Installing batteries on the electric ferry.

A greener industry

 Brown said Pacific Northwest companies are showing a greater interest in reducing emissions, but the maritime industry as a whole has been slow to shift ways of thinking.
 
“The maritime industry is extremely conservative. Companies are looking for something reliable and safe for their ships. The industry is risk averse, however saving money is a pretty compelling argument. With environmental regulations coming into effect, battery technology is at the intersection of all those things.”
 
Sterling PBES’s battery technology has proven itself to be safe and reliable, and the economic benefits are clear. Despite upfront costs, in many cases the battery system pays for itself in under three years and provides savings for at least 10 years.
 
“Hybrid battery systems provide 25 percent or better fuel savings on any ship. It’s a really significant way to reduce emissions. It’s reliable, safe, quiet, and better for the crew. There are no fumes, vibrations, or noise, and companies save a lot of money on fuel, while environmental requirements are satisfied 100 percent.” 

Ferry ForSea batteries in shipping container.

Maritime Accelerator

Brown applied for the Maritime Accelerator cohort to meet likeminded people in the maritime community.

“I hoped to spend time rubbing shoulders with organizations like the Port of Seattle and Washington State Ferries, mostly to get a handle on how to develop and bring products to market that meet their needs.

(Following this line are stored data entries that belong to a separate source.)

Surrogate-model predictions

## LaAlO3 in R-3c, Si migration by the interstitial mechanism, rhombohedral, charge 0
estimated HSE06 results
migration barrier: 1.35 eV

## α-SnO in P4/nmm, interstitial Li next to interstitial vanadium (V, which isn't a vacancy)
ML-predicted HSE06 results
remark: shallow levels aren't counted
transition level below conduction band (+4/+3): 0.41 eV

## β-gallium(III) oxide, K–Mo defect pair (K_{Ga}–Mo_{Ga})
ML-predicted HSE06 results
remark: shallow levels aren't counted
transition level above valence band (+2/+1): 0.64 eV

## monoclinic zirconium dioxide, Co diffusing interstitially, neutral
ML-HSE06 results
migration barrier: 2.03 eV

## rock-salt magnesia, Ti–C defect pair (Ti_{Mg}–C_{i})
estimated HSE06 results
binding energy (positive if they attract) (Fermi level at the conduction band's bottom): 1.26 eV

## zinc-blende boron arsenide, Si diffusing interstitially, +4 charge state
ML-predicted r2SCAN results
migration barrier: 2.28 eV

## 3C-silicon carbide, Pd–Cl defect pair (Pd_{Si}–Cl_{i})
ML-HSE06 results
binding energy (positive if they attract) (Fermi level at the valence band's top): 0.68 eV

## Au in Fm-3m, F migration by the interstitial mechanism, fcc
ML-predicted r2SCAN results
migration barrier: 0.3 eV

## Al2O3 in R-3c, Mg migration by the interstitial mechanism, corundum, charge 0
ML-HSE06 results
migration barrier: 1.94 eV

## cubic diamond (carbon), Co–Cu defect pair (Co_{i}–Cu_{i})
ML-estimated HSE06 results
binding energy (positive if they attract) (Co_i(0) + Cu_i(-1) → Co_i–Cu_i(-1)): 1.76 eV

## hexagonal boron nitride, K diffusing interstitially, +1 charge state
surrogate r2SCAN results
migration barrier: 0.27 eV

## β-silicon nitride, H–Na defect pair (H_{i}–Na_{i})
ML-estimated HSE06 results
remark: shallow levels aren't counted
transition level above valence band (0/-2): 5.47 eV

## quartz (silicon dioxide) in No. 154, As–N defect pair (As_{Si}–N_{i})
surrogate HSE06 results
binding energy (positive if they attract) (between neutral defects): 3.07 eV

## HfO2 in Pca21, interstitial Mn next to interstitial O
estimated HSE06 results
binding energy (positive if they attract) (Mn_i(-2) + O_i(-2) → Mn_i–O_i(-4)): 0.04 eV

## diamond-cubic germanium, S–Fe defect pair (S_{Ge}–Fe_{i})
ML-estimated HSE06 results
remark: shallow levels aren't counted
transition level above valence band (+1/0): 0.51 eV

## anatase (titania), Hf–Mn defect pair (Hf_{Ti}–Mn_{i})
ML-HSE06 results
remark: shallow levels aren't counted
transition level above valence band (+3/+2): 1.95 eV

Rather than sitting in an isolated bubble inventing products we hope people would like, we wanted to look at what the market actually requires. CanPower is a result of those conversations.”

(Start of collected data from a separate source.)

These calculated values have been blurred a little, so none is exact

{"compound": "TiN", "space_group": "Fm-3m", "system": "Au hopping via vacancies, rock-salt, on Ti's site, paired with a vacancy of Ti", "method": "approximate r2SCAN", "diffusion barrier (in all three dimensions) [eV]": 4.07}
{"compound": "β-Ga2O3", "space_group": "C2/m", "system": "Zn on the Ga sublattice next to Ca at a site normally held by Ga", "method": "approximate HSE06", "distance of the -1/-2 level below the conduction band [eV]": 3.19}
{"compound": "orthorhombic Si2N2O", "system": "Ru_int(+1), unpaired electrons: 3", "method": "approximate r2SCAN", "migration energy (along [0 0 1]) [eV]": 0.59}
{"compound": "GaN", "space_group": "P63mc", "system": "vacancy-mediated sulfur diffusion, wurtzite, on N's site, paired with a vacancy of N, charge +2", "method": "approximate HSE06", "remark": "The guest and the vacancy have formal charges of one sign, so they may repel, and be kept together only by the definition", "rate-limiting migration barrier (within the (0 0 1) plane) [eV]": 4.05}
{"compound": "HfZrO4", "system": "diffusing C interstitials with charge +4, ordered ferroelectric", "method": "approximate r2SCAN", "hopping barrier for long-range diffusion (along [1 0 0]) [eV]": 0.38}
{"compound": "InGaZnO4", "space_group": "P2/m", "system": "nearest-neighbor pair of an Al_Zn substitution and Al substituting for Ga, an ordered alloy", "method": "approximate HSE06", "binding energy (positive if they attract) (Al_Ga(0) + Al_Zn(+1) → Al_Ga–Al_Zn(+1)) [eV]": 0.2}
{"compound": "rutile GeO2", "system": "first-neighbour pair formed by Ga on the Ge sublattice and a single Ga atom replacing Ge", "method": "approximate HSE06", "(-1/-2) level measured from the valence band maximum [eV]": 1.12}
{"compound": "monoclinic HfO2", "space_group": "P21/c", "system": "Zr at a site normally held by Hf in the first coordination shell of substitutional Ti on the Hf site", "method": "approximate HSE06", "position of the 0/-1 level above the VBM [eV]": 3.87}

In the program, Brown connected with people from all corners of the industry, sharing experiences with companies that recycle fishing nets, make fish jerky, or build consumer-oriented battery powered small boats.
 
“We wouldn’t normally have direct contact with those types of groups; having these contacts broadens our breadth of knowledge on how to develop products that are more inclusive of different disciplines,” he said.
 
Brown said the Accelerator helps to infuse new ideas and innovation into a traditional industry.

“The maritime industry has been sort of on its own; it’s somewhat of an isolated bubble unto itself. The injection of new ideas into the maritime industry helps propel it forward so it doesn’t get left behind. It helps us stays relevant and current. The industry benefits from new ways of thinking. A lot of participants in the accelerator are quite young, and they’ve grown up in different eras than those sitting with power in the industry.”

Connecting robot to ship for battery charging

Next steps

In the coming months, Sterling PBES will continue rolling out innovations on their new CanPower product, and work through a redesign of the main battery component.
 
“We’re trying to lower costs and increase the ability to broaden our supply chain,” he said.
 
They are also looking at entering into adjacent markets to the maritime industry.
 
“We are looking at providing power for port equipment, refrigeration systems and remote communities. We are looking at providing energy storage with wind or solar systems for places like Puerto Rico or small islands in the Pacific Northwest.”
 
Brown said his time in the Accelerator program opened his eyes to different processes and business practices that have been beneficial as Sterling PBES continues to grow.
 
“We are thankful we were included, and we’ll take the lessons and tools that we learned with our company as we grow, and hopefully we will be able to offer some experience and perspective to new cohorts going forward” he said.